The mapping of the networks to interfaces is arbitrary and can be changed by the installer. For this document we assume the following convention:
- eth0: Control network
- eth1 : Data network
- eth2 : External network
- eth3 : Management network
The Controller node will have four interfaces, one for each of the above networks. The Compute nodes will have three (Control, Data and Management) with one (External) optional.
More details on the network configuration are provided in wiki:"GENIRacksHome/OpenGENIRacks/ArchitectureDescription".
Network Configuration
The first step of OpenStack/GRAM configuration is establishing the networks described above.
We need to define a range of VLAN's for the data network (say, 1000-2000) and separate VLANs for the external, control, and management networks (say, 5, 6, and 7) on the management switch. The external and control network ports should be configured untagged and the management port should be configured tagged.
The Control, External and Management networks are connected between the rack management switch and ethernet interfaces on the Controller or Compute nodes.
The Data network is connected between the rack OpenFlow switch and an ethernet interface on the Control and Compute nodes.
OpenFlow Switch for the Data Network
The ports on the OpenFlow switch to which data network interfaces have been connected need to be configured to trunk the VLANs of the data network. How this is done varies from switch to switch but typical commands look something like
conf t vlan <vlanid> tagged <ports> exit exit write memory
On the OpenFlow switch, for each VLAN used in the data network (1000-2000), set the controller to point to the VMOC running on the control node. The command will vary from switch to switch but this is typical:
conf t vlan <vlanid> openflow controller tcp:<controller_addr>:6633 enable openflow fail-secure on exit exit write memory
For the Dell Force 10 switch, The following lines set up the vlan trunking in the data network, and sets up the default openflow controller on the VMOC.
! interface Vlan 1001 of-instance 1 no ip address tagged TenGigabitEthernet 0/0-2 no shutdown ! ......... ! openflow of-instance 1 controller 1 128.89.72.112 tcp flow-map l2 enable flow-map l3 enable interface-type vlan multiple-fwd-table enable no shutdown !
The above snippet assumes that the controller node, running VMOC, is at 128.89.72.112
For a sample configuration file for the Dell Force10, see attachment:force10-running
Management Switch
The ports on the management switch to which management network interfaces have been connected need to be configured to trunk the VLAN of the management network. How this is done varies from switch to switch, but typical commands look something like:
conf t int gi0/1/3 switchport mode trunk switchport trunk native vlan 1 switchport trunk allowed vlan add 7 no shutdown end write memory
Here is a config file for a Dell Powerconnect 7048: attachment:powerconnect-running. We use VLAN 200, 300 and 2500 for the control plane, management plane and external network respectively.

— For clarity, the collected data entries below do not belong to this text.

Output of a DFT surrogate (not simulated directly):

amorphous Ge60Sc40 oxide was studied in ML-r²SCAN (remark: a learned potential made the glass), where its formation energy equals -2.64 eV/atom.
Within ML-r²SCAN, amorphous Sb82Sc18 oxynitride with 27% N (remark: a learned potential made the glass) is found to have a formation energy of -1.51 eV/atom.
a-Se-Ga-Te (34 at.% Ga and 14 at.% Te, balance Se) was studied in ML-r2SCAN+D3 (remark: a learned potential made the glass), where its formation energy equals -0.44 eV/atom.
amorphous Al47As44Y9 oxide was studied in ML-r²SCAN (remark: a learned potential made the glass), where its formation energy equals -2.67 eV/atom.
Within ML-r²SCAN, a-Si$_{24.5}$Mg$_{8.3}$Y$_{4.9}$O$_{58}$N$_{4.4}$ (remark: a learned potential made the glass) is found to have a formation energy of -2.88 eV/atom.
Within ML-r2SCAN+D3, a-Te-As-S-Se (21 at.% As, 19 at.% S and 18 at.% Se, balance Te) (remark: a learned potential made the glass) is found to have a formation energy of 0.04 eV/atom.
a-Ta-Si-Al-O (cation ratio Ta:Si:Al = 41:41:18) was studied in ML-r²SCAN (remark: a learned potential made the glass), where its formation energy equals -2.96 eV/atom.
a-Si-La-Y-O (cation ratio Si:La:Y = 53:29:18) was studied in ML-r²SCAN (remark: a learned potential made the glass), where its formation energy equals -3.34 eV/atom.
a-Sb-Te-Si-S (31 at.% Te, 29 at.% Si and 4 at.% S, balance Sb) was studied in ML-r2SCAN+D3 (remark: a learned potential made the glass), where its formation energy equals 0.04 eV/atom.
a-Se-S-Ga-Ge (37 at.% S, 20 at.% Ga and 6 at.% Ge, balance Se) was studied in ML-r2SCAN+D3 (remark: a learned potential made the glass), where its formation energy equals -0.30 eV/atom.
Within ML-r²SCAN, amorphous As71Sc29 oxide (remark: a learned potential made the glass) is found to have a formation energy of -2.32 eV/atom.
amorphous Sb89Sr11 oxide was studied in ML-r²SCAN (remark: a learned potential made the glass), where its formation energy equals -1.91 eV/atom.
a-Sb-Te-Si (32 at.% Te and 21 at.% Si, balance Sb) was studied in ML-r2SCAN+D3 (remark: a learned potential made the glass), where its formation energy equals 0.06 eV/atom.
Within ML-r²SCAN, a-Si$_{23.9}$Al$_{15.3}$O$_{40.7}$N$_{20.1}$ (remark: a learned potential made the glass) is found to have a formation energy of -2.29 eV/atom.
Within ML-r²SCAN, a-Si$_{21.4}$Mg$_{11.9}$Sc$_{6.3}$O$_{53.2}$N$_{7.3}$ (remark: a learned potential made the glass) is found to have a formation energy of -2.80 eV/atom.
a-S-Ge-Ga (28 at.% Ge and 23 at.% Ga, balance S) was studied in ML-r2SCAN+D3 (remark: a learned potential made the glass), where its formation energy equals -0.37 eV/atom.
Within ML-r²SCAN, a-Al-Si-La-O (cation ratio Al:Si:La = 47:43:10) (remark: a learned potential made the glass) is found to have a formation energy of -3.10 eV/atom.
a-La-Si-Al-Ta-O (cation ratio La:Si:Al:Ta = 41:27:22:10) was studied in ML-r²SCAN (remark: a learned potential made the glass), where its formation energy equals -3.35 eV/atom.
Within ML-r²SCAN, amorphous As73La23Sr4 oxide (remark: a learned potential made the glass) is found to have a formation energy of -2.29 eV/atom.
amorphous Si70Ta16Y14 oxide was studied in ML-r²SCAN (remark: a learned potential made the glass), where its formation energy equals -3.03 eV/atom.
Within ML-r2SCAN+D3, a-S-Ge-Si-Te-Sb (18 at.% Ge, 18 at.% Si, 16 at.% Te and 5 at.% Sb, balance S) (remark: a learned potential made the glass) is found to have a formation energy of -0.33 eV/atom.
a-Se-Te-Ge-Si-Ga (22 at.% Te, 18 at.% Ge, 5 at.% Si and 3 at.% Ga, balance Se) was studied in ML-r2SCAN+D3 (remark: a learned potential made the glass), where its formation energy equals -0.15 eV/atom.
Within ML-r2SCAN+D3, amorphous Ga12Si14S52Se22 (remark: a learned potential made the glass) is found to have a formation energy of -0.39 eV/atom.
amorphous Si48Ta28Sc16Y8 oxynitride with 6% N was studied in ML-r²SCAN (remark: a learned potential made the glass), where its formation energy equals -2.97 eV/atom.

GRAM and OpenStack Installation and Configuration
GRAM provides a custom installation script for installing and configuring OpenStack/Folsom particularly for GRAM requirements as well as GRAM itself.
- Install fresh Ubuntu 12.04 image on control and N compute nodes
- From among the rack nodes, select one to be the 'control' and others to be the compute nodes. The control node should have at least 4 NIC's and the compute should have at least 3 NIC's.
- Install Ubuntu 12.04 image on each selected rack. Server is preferred
- Create 'gram' user with sudo/admin privileges
- If there are additional admin accounts, you must manually install omni for each of these accounts.
- Install mysql on the control node
sudo apt-get install mysql-server python-mysqldb
- You will be prompted for the password of the mysql admin. Type it in (twice) and remember it: it will be needed in the config.json file for the value of mysql_password.
- Install OpenStack and GRAM on the control and compute nodes
- Get the DEBIAN files gram_control.deb and gram_compute.deb. These are not available on an apt server currently but can be obtained by request from gram-dev@bbn.com.
- Set up the APT repository to read the correct version of grizzly packages:
sudo apt-get install -y ubuntu-cloud-keyring echo deb http://ubuntu-cloud.archive.canonical.com/ubuntu precise-updates/grizzly main >> grizzly.list sudo mv grizzly.list /etc/apt/sources.list.d/
- Update the current repository:
sudo apt-get -y update && sudo apt-get -y dist-upgrade
- Get the gdebi package for direct installation of deb files
sudo apt-get install gdebi-core
- Install the gram package (where <type> is control or compute depending on what machine type is being installed):
sudo gdebi gram_<control/compute>.deb
- Edit /etc/gram/config.json. NOTE: This is the most critical step of the process. This specifies your passwords, network configurations, so that OpenStack will be configured properly. [See section "Configuring config.json" below for details on the variables in that file]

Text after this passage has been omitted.